There was a placecard at each table, with positions for two Cognacs - left, the Courvoisier Exclusif and right, Courvoisier XO Cognac. The Exclusif is being marketed as a mixing spirit, for any and all kinds of cocktails. Cognac brands have been feverishly targeting a younger crowd for their products, as the image of a connoisseur drinking out of a huge snifter by a fireplace is just, well, bad business for them. As a wine drinker and purist, I can't say that I agree with this strategy - great Cognac, like great Islay scotch, like great vodka, does not belong in a mixed drink. No matter how high-brow the drink is. Like great wine, you must learn to appreciate a great drink for what it is. And if it isn't a good drink.............well then, you shouldn't be drinking it anyway, in any form.
The Exclusif was round, oaky, toasty, harsh, alcoholic - lacking subtleties, which in fact, make it suitable for a mixed drink. The XO Cognac, on the other hand - this is what established Courvoisier as a grand producer. Minerally, stony fruits, elegant, incredible length. Was I prejudiced because this wasn't a blind tasting, of course I was. I don't drink a lot of Cognac - I don't drink much liquor at all. And if I was, Islay scotch would be my first choice. It's puzzling, for me to appreciate a drink who's primary flavour comes from oak. All accounts indicate that the wine Cognac is made from, primarily ugni blanc grapes, is dreadful.

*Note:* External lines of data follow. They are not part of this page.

At the r2SCAN+rVV10 level, a C atom (in C6H10; bonded to 2 C, and to Si of the surface) of reacted 3-hexyne (turned into C7H13 (with CH3 from the slab, on Si)) on low-cristobalite SiO2 (101) facet carrying trimethylsilyloxy groups at 2.4/nm² and OH at 2.4/nm² (surface coverage 0.61 nm⁻²) (remark: one of several forms of this termination; other products may be lower) shows a shortest C-C bond distance of 1.35 Å, a largest bonded C–C distance of 1.52 Å, a bond length between adsorbate C and surface Si of 1.87 Å and a height above the topmost non-hydrogen atom of the adsorbate-free surface of 0.2 Å.
At the r2SCAN+rVV10 level, a C atom (bonded to 2 C and N) of intact adsorbed aniline on clean (001) face of TiSi2 in the C54 structure (surface coverage 0.64 nm⁻²) (remark: the thin slab distorts; the surface is metastable, as it has a lower form; a bond of the surface opens) shows a shortest C-C bond distance of 1.39 Å, a largest bonded C–C distance of 1.40 Å, a bond distance R(C–N) of 1.43 Å and a height above the topmost non-hydrogen atom of the adsorbate-free surface of 2.7 Å.
At the r2SCAN+rVV10 level, a C atom (bonded to 3 C and Pt) of intact adsorbed Pt(MeCp)Me3 on bare amorphous InGaZnO4 (coverage 0.86 per nm²) (remark: one small patch, and a learned potential made the glass) shows a shortest C-C bond distance of 1.41 Å, a largest bonded C–C distance of 1.49 Å, a bond distance R(C–Pt) of 2.37 Å and a height above the topmost non-hydrogen atom of the adsorbate-free surface of 0.9 Å.
According to r2SCAN+rVV10, a C atom (in C14H17Ru; bonded to 3 C and Ru) of reacted Ru(EtCp)2 (split into C14H17Ru (on Ir) and H (on Ir)) on adsorbate-free Ir(111) (surface coverage 0.98 nm⁻²) (remark: other products may be lower) has a shortest C-C bond distance of 1.42 Å, a largest bonded C–C distance of 1.50 Å, a bond distance R(C–Ru) of 2.25 Å and a height above the topmost non-hydrogen atom of the adsorbate-free surface of 3.9 Å.
According to r2SCAN+rVV10, a C atom (bonded to 2 C and S) of intact adsorbed PhSH on Mo(110), with half a layer of O in threefold hollows (2×1) (coverage 0.89 per nm²) has a shortest C-C bond distance of 1.39 Å, a largest bonded C–C distance of 1.40 Å, a bond distance R(C–S) of 1.78 Å and a height above the topmost non-hydrogen atom of the adsorbate-free surface of 2.1 Å.
According to r2SCAN+rVV10, a C atom (bonded to 3 C and Ru; one of 3 alike) of intact adsorbed (2,4-dimethylpentadienyl)(ethylcyclopentadienyl)ruthenium on bare RuAl(110) surface (surface coverage 1.00 nm⁻²) (remark: partly dissociated, with a bond stretched by over 18%) has a shortest C-C bond distance of 1.42 Å, a largest bonded C–C distance of 1.51 Å, a bond distance R(C–Ru) of 2.23 Å and a height above the topmost non-hydrogen atom of the adsorbate-free surface of 3.0 Å.
At the r2SCAN+rVV10 level, a C atom (in C5H7O; bonded to 2 C, and to Si of the surface) of reacted acetylacetone (enol) (split into C5H7O (on Si) and OH (on Si)) on unpassivated silicon (100) in the p(2×2) tilted-dimer structure (surface coverage 0.85 nm⁻²) (remark: other products may be lower) shows a shortest C-C bond distance of 1.38 Å, a largest bonded C–C distance of 1.50 Å, a bond length between adsorbate C and surface Si of 1.88 Å and a height above the topmost non-hydrogen atom of the adsorbate-free surface of 1.4 Å.
At the r2SCAN+rVV10 level, a C atom (bonded to 3 C and As) of gaseous (tert-butyl)arsine (AsH2(tBu)) (free molecule) shows a shortest C-C bond distance of 1.52 Å, a largest bonded C–C distance of 1.53 Å and a bond distance R(C–As) of 2.01 Å.
At the r2SCAN+rVV10 level, a C atom (in C6H10; bonded to 2 C, and to Si of the surface) of reacted 3-hexyne (inserted into a surface Si-N bond) on amorphous Si3N4 slab terminated by NH2 (4.3 nm⁻²) and NH (4.3 nm⁻²) (surface coverage 0.86 nm⁻²) (remark: one small patch, and a learned potential made the glass; the surface is metastable, as it has a lower form; other products may be lower) shows a shortest C-C bond distance of 1.35 Å, a largest bonded C–C distance of 1.51 Å, a bond length between adsorbate C and surface Si of 1.85 Å and a height above the topmost non-hydrogen atom of the adsorbate-free surface of -0.1 Å.
According to r2SCAN+rVV10, a C atom (in C8H10O2Ru; bonded to 3 C and Ru; one of 2 alike) of the adsorbed product of the step Ru(dmbd)(CO)3 → Ru(dmbd)(CO)2* + CO* (dmbd = 2,3-dimethylbutadiene) on adsorbate-free Rh(111) (surface coverage 1.01 nm⁻²) (remark: the product may have lower forms) has a shortest C-C bond distance of 1.42 Å, a largest bonded C–C distance of 1.49 Å, a bond distance R(C–Ru) of 2.21 Å and a height above the topmost non-hydrogen atom of the adsorbate-free surface of 4.3 Å.
According to r2SCAN+rVV10, a C atom (in C5H11O2; bonded to 4 C) of reacted tBuCOOH (turned into C5H11O2 (with H from the slab, on Si)) on Si0.5Ge0.5(100)(2×1) surface with one hydrogen atom bonded to each end of every dimer (surface coverage 0.82 nm⁻²) (remark: one random arrangement of the alloy; other products may be lower) has a shortest C-C bond distance of 1.53 Å, a largest bonded C–C distance of 1.54 Å and a height above the topmost non-hydrogen atom of the adsorbate-free surface of 3.4 Å.
According to r2SCAN+rVV10, a C atom (bonded to 4 C) of intact adsorbed tBuCOOH on adsorbate-free Ru(0001) (surface coverage 0.99 nm⁻²) has a shortest C-C bond distance of 1.51 Å, a largest bonded C–C distance of 1.54 Å and a height above the topmost non-hydrogen atom of the adsorbate-free surface of 4.4 Å.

DFT results

According to r²SCAN+rVV10, C14H12FNO2 (Pc) has a V/N of 9.3 Å3/atom.
At the r2SCAN level, RaSr$_{2}$F$_{6}$ (I4/mmm) shows an electron effective mass of 0.60 m₀.
According to r2SCAN, Ca$_{6}$In$_{5}$Al (Cmmm) has a V/N of 27.8 Å3/atom.
According to HSE06, VO(HPO$_{4}$)·4H$_{2}$O (P-1) has a maximum magnitude of the atomic-sphere moment μ(V) of 0.72 μB and a maximum magnitude of the atomic-sphere moment μ(O) of 0.12 μB.
According to r2SCAN, CaZn$_{5}$Al$_{2}$ (Immm) has a 400–700 nm absorption cross section per volume of a sphere in water in the small-particle limit of 11 μm²/μm³ and a 700–1350 nm absorption cross section per volume of a sphere in water in the small-particle limit of 4.4 μm²/μm³.
According to r2SCAN, Zr$_{3}$Zn$_{3}$N (Fd-3m) has a stiffness coefficient c$_{11}$ of 258 GPa, a stiffness coefficient c$_{12}$ of 80.2 GPa and a stiffness coefficient c$_{44}$ of 84.8 GPa.
According to r2SCAN, Y3MgRhIr2Sn2 (Amm2) has a worst-axis resistivity scaling figure of merit ρ$_{0}$ × λ of 48.4 ×10⁻¹⁶ Ω m².
According to HSE06, Li$_{3}$Nd$_{2}$HoS$_{6}$ (C2/m) (remark: 4f levels left out) has a computed smallest direct band-gap energy E$_{g}$,dir of 3.19 eV.
According to r2SCAN, Au$_{3}$ZnGa (P2$_{1}$/m) has an Au 5d orbital occupancy per atom of 9.7, an E$_{F}$-referenced center of mass of the occupied Au 5d partial DOS of -4.88 eV, a Zn 3d orbital occupancy per atom of 10, an E$_{F}$-referenced center of mass of the occupied Zn 3d partial DOS of -7.71 eV, a Ga 4s orbital occupancy per atom of 1.5 and an E$_{F}$-referenced center of mass of the occupied Ga 4s partial DOS of -6.34 eV.
At the r2SCAN level, Ru$_{2}$RhAl$_{3}$ (Cmmm) shows a K$_{0}$ of 219 GPa.
According to r2SCAN, ZrPd8Cu2 (C2/m) has a 400–700 nm absorption cross section per volume of a sphere in water in the small-particle limit of 14 μm²/μm³ and a 700–1350 nm absorption cross section per volume of a sphere in water in the small-particle limit of 3.4 μm²/μm³.
According to r2SCAN, Li$_{2}$CuPa$_{2}$S$_{6}$ (C2/m) has a total magnetic moment per atom of 0.00 μB/atom.
At the r2SCAN level, Sc$_{2}$Si (P4/nmm) shows an E$_{form}$ of -0.65 eV per atom.
According to r2SCAN, RhNb$_{3}$Te$_{6}$ (P6$_{3}$22) has a shortest Rh–Te bond length of 2.70 angstrom and a shortest Nb–Te bond length of 2.79 angstrom.
At the r2SCAN level, PtCuZn$_{2}$ (Pmmn) shows a real part of the dielectric function at 633 nm of -14 and an imaginary part of the relative permittivity at 633 nm of 8.8.
At the r²SCAN+rVV10 level, BaSrZn$_{2}$ (R3m) (remark: metallic, and in good metals electrons carry most of the heat) shows a Pugh ratio (K/G) of 2.23, a longitudinal elastic wave velocity (v$_{l}$) of 2.56 km s⁻¹, a transverse acoustic velocity of 1.35 km s⁻¹, an average elastic wave velocity v$_{m}$ of 1.51 km s⁻¹, a Debye characteristic temperature of 136 K and a minimum lattice thermal conductivity κ$_{min}$ of 0.27 W/(m·K).
According to r2SCAN, Ba$_{2}$Pd$_{6}$BSb (R-3m) has a stiffness coefficient c$_{11}$ of 120 GPa, a stiffness coefficient c$_{12}$ of 66.1 GPa, a stiffness coefficient c$_{13}$ of 75.9 GPa, a stiffness coefficient c$_{33}$ of 122 GPa, a stiffness coefficient c$_{44}$ of 35.4 GPa and a stiffness coefficient c$_{14}$ of -5.8 GPa.
According to r²SCAN shifted to the HSE06 gap, Ba₂TbTaO₆ (Fm3̄m) (remark: 4f levels left out) has a static index of refraction (electronic only) of 2.01, a high-frequency dielectric constant ε$_{∞}$ of 4.05, a n(589 nm) of 2.05, a reciprocal dispersive power of 36, a direct absorption onset at α = 1 μm⁻¹ of 5.15 eV and a computed onset energy in excess of the band gap E$_{g}$ of 0.20 eV.
According to r²SCAN shifted to the HSE06 gap, Cs$_{2}$NaAu$_{3}$(CN)$_{6}$ (P6$_{3}$/mmc) has an ordinary refractive index at 589 nm of 1.87 and a n$_{c}$(589 nm) of 2.04.
At the r²SCAN+rVV10 level, NiPt$_{2}$Te$_{6}$ (C2/m) shows an E$_{form}$ of -0.33 eV per atom.
According to r²SCAN+rVV10, C$_{8}$H$_{6}$N$_{4}$OS (P-1) has a formation energy relative to the convex hull of 350 meV per atom, an E$_{coh}$ of 4.98 eV per atom and a mass density of 1.62 g/cm³.
At the r²SCAN+rVV10 level, fibrous red phosphorus shows a formation energy relative to the convex hull of 0.0 meV per atom, an E$_{coh}$ of 3.55 eV per atom and a mass density of 2.32 g/cm³. In experiments on P (molecular P4), the density is 1.82 g/cm³. In experiments on P (phase not stated), the cohesive energy is 3.43 eV per atom (0 K).
At the r2SCAN level, NaCaAlSi$_{2}$O$_{7}$ (P2$_{1}$) shows a mean net atomic charge of Na from Bader analysis of 0.90 e, a mean net atomic charge of Ca from Bader analysis of 1.66 e, a mean net atomic charge of Al from Bader analysis of 2.58 e, a mean net atomic charge of Si from Bader analysis of 3.31 e and a mean net atomic charge of O from Bader analysis of -1.68 e.
At the r²SCAN shifted to the HSE06 gap level, LiTl$_{2}$SbO$_{6}$ (R3) shows a static index of refraction (electronic only) of 2.18, a high-frequency dielectric constant ε$_{∞}$ of 4.76, a n(589 nm) of 2.33, a Δn(λ → ∞) of 0.114, a birefringence (λ = 589 nm) of 0.115 and a direct absorption onset at α = 1 μm⁻¹ of 2.59 eV.
At the r2SCAN level, BaIr$_{2}$Ge$_{2}$ (P2$_{1}$/c) shows a Ba 5p orbital occupancy per atom of 6.0, an E$_{F}$-referenced center of mass of the occupied Ba 5p partial DOS of -13.63 eV, an Ir 5d orbital occupancy per atom of 8.2, an E$_{F}$-referenced center of mass of the occupied Ir 5d partial DOS of -2.94 eV, a Ge 4s orbital occupancy per atom of 1.5 and an E$_{F}$-referenced center of mass of the occupied Ge 4s partial DOS of -9.32 eV.
At the r²SCAN+rVV10 level, Cs$_{2}$PuBr$_{4}$Cl$_{2}$ (C2/m) shows an E$_{form}$ of -2.05 eV per atom.
At the r2SCAN level, Y$_{7}$In$_{3}$C$_{2}$ (Cmmm) shows a N_4d(E$_{F}$) of Y in states/(eV·Y atom) of 0.71, a N_5s(E$_{F}$) of In in states/(eV·In atom) of 0.028, a N_5p(E$_{F}$) of In in states/(eV·In atom) of 0.50 and a N_2p(E$_{F}$) of C in states/(eV·C atom) of 0.10.
At the r²SCAN+rVV10 level, K$_{4}$GeBr$_{6}$ (P4/mnc) shows a mean Bader basin volume V$_{Bader}$ of K of 21.8 Å^3, a mean Bader basin volume V$_{Bader}$ of Ge of 17.8 Å^3 and a mean Bader basin volume V$_{Bader}$ of Br of 40.4 Å^3.
According to r2SCAN, Hf$_{3}$RhC (Cmcm) has an unscreened Drude plasma frequency ħω_p of 2.80 eV, an unscreened plasma energy (minimum over polarisation directions) of 2.09 eV, a ħω of the lowest plasmon of 15.74 eV, a plasmonic figure of merit −ε′/ε″ at 633 nm of 0.06, an absorptance averaged over the solar spectrum in the opaque limit of 44 % and a visible transmittance T$_{vis}$ at a film thickness of 10 nm of 27 %.
At the r2SCAN level, YZr$_{2}$Ru (Immm) shows an electric field gradient V$_{zz}$ at Ru of 6.03 ×10²¹ V/m², a quadrupole asymmetry parameter for ruthenium of 0.83, an unsigned quadrupole coupling constant (QCC) of Ru of 67.1 MHz and a highest-frequency Ru NQR line of 18.2 MHz.
According to r²SCAN+U+rVV10, MnScCl6 (C2) has an E$_{form}$ of -1.82 eV per atom.
According to r2SCAN, VWB$_{2}$ (Amm2) has a mean net atomic charge of V from Bader analysis of 1.17 e, a mean net atomic charge of W from Bader analysis of 0.67 e and a mean net atomic charge of B from Bader analysis of -0.92 e.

I sound like a sour, stuffy Englishman. My apologies - this was a fantastic event, thoroughly enjoyed it. Cognac is a fascinating subject, with lots of history. Unfortunately, we don't have access to a lot of the smaller growers and producers from the region, and the ones we do see are frightfully expensive. But on a quiet, contemplative winter evening, I can't imagine a more well-suited drink.